When Walker finally hit back against Trump during last week’s debate, it was too little, too late. In leaving the race, he seemed embittered by the failure of traditional conservative policy stances to break through, and said it was every other low-polling candidate’s patriotic duty to suspend their campaigns in order to prevent Trump’s nomination.

“I encourage other Republican presidential candidates to consider doing the same (dropping out), so that the voters can focus on a limited number of candidates who can offer a positive, conservative alternative to the current front-runner,” he said.

While Fiorina’s sharp communication skills, grasp of policy details and command of national issues keep improving, Walker quickly plateaued in each of these areas. He especially struggled to explain how he would conduct foreign policy in a dangerous world, a message Fiorina has been starting to hone.

Fiorina has been accessible and open to the media. Walker’s campaign, if not the candidate himself, was uneasy even with relatively friendly media outlets.

By the time Walker terminated his presidential bid, most of his grassroots support had already melted away. His rapid rise after a well-received speech to the Iowa Freedom Summit at the beginning of the year briefly united the conservative vote. Once that vote fragmented again, he was doomed to become everyone’s second choice. His operation had gotten far too big to downsize to a barebones campaign without creating the self-fulfilling look of a loser.

That’s good news for Fiorina, a Republican with rapidly growing support in search of a campaign apparatus capable of leveraging her newfound popularity into primary and caucus wins. Walker had a good donor network and was putting together something of a ground game in the early states, particularly Iowa. Imagine what those resources could do in the service of Fiorina’s emergent campaign.

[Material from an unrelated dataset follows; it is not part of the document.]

Computed values

rev-vdW-DF2 predicts that an ordered monolayer of the alkyne C6H10 (Ge-H* + R-C≡CH → Ge-CH=CHR*, R = butyl) on Ge(100)-(2×1), with one H on each dimer atom (3.13 molecules per nm², 1 per cell) (remark: not checked against measurements) has a reaction energy per molecule relative to the uncoated surface and gas-phase molecules (negative = favorable) of -2.15 eV and an energy change per unit area on reaction of the gas with the uncoated surface (negative if energy is released) of -6.7 eV/nm².
ωB97M-V//ωB97X-D3(BJ) predicts that dissociative electron capture by gaseous HONO to give N(OH)⁻ and atomic oxygen (parent molecule: nitrous acid) (remark: not checked against measurements) has a thermodynamic threshold energy at 0 K of 5.65 eV.
PBEsol gives antipolar orthorhombic (Pbca) HfO2 with uncompensated vacancies on 3.12% of the O sites (stress-free, Hf32O62 cell) (remark: not checked against measurements) a ΔE relative to the polar Pca2_1 phase of -18.0 meV per formula unit.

There are other candidates who remain alive who could similarly benefit from Walker’s departure. Marco Rubio has already snagged Walker’s New Hampshire state co-chairman, a defection secured before the Walker 2016 campaign’s body was even cold. Ted Cruz is an eloquent and passionate advocate of conservative principles and there may also be a second look at Rand Paul.

But the candidates who have risen the furthest in this campaign cycle are Washington outsiders, non-politicians even. Like Trump and Ben Carson, Fiorina fits the bill in a way that even a talented group of Tea Party senators doesn’t. New York Times columnist Ross Douthat calls her the “hybrid candidate.”

“She’s got the outsider’s narrative and the insider’s smoothness, the anti-politician’s rhetoric and the politician’s care in how she marshals it,” he writes. Fiorina’s status as the only woman in the Republican presidential race has made her more effective in her attacks on both Trump and fading Democratic front-runner Hillary Clinton.

Fiorina may not have Walker’s track record of taking on the worst liberals and labor unions had to offer and winning in a blue state (during her only previous run for public office, also in a blue state, she lost). But there isn’t much evidence that this is what Republican primary voters are looking for this time around, or that all those Wisconsin fights really did much to prepare Walker for the rigors of a national campaign.

If someone like Fiorina neither inherits Walker’s institutional support nor gets the extended audition conservatives gave him earlier this year, the best-positioned candidates are pre-Reagan Republicans. There’s Jeb Bush, who is literally the son of the establishment, Walker’s bête noire Trump, who like Richard Nixon combines silent majority cultural conservatism with big-government economics.

At the very least, Fiorina now has a chance to make sure Walker’s loss is her gain.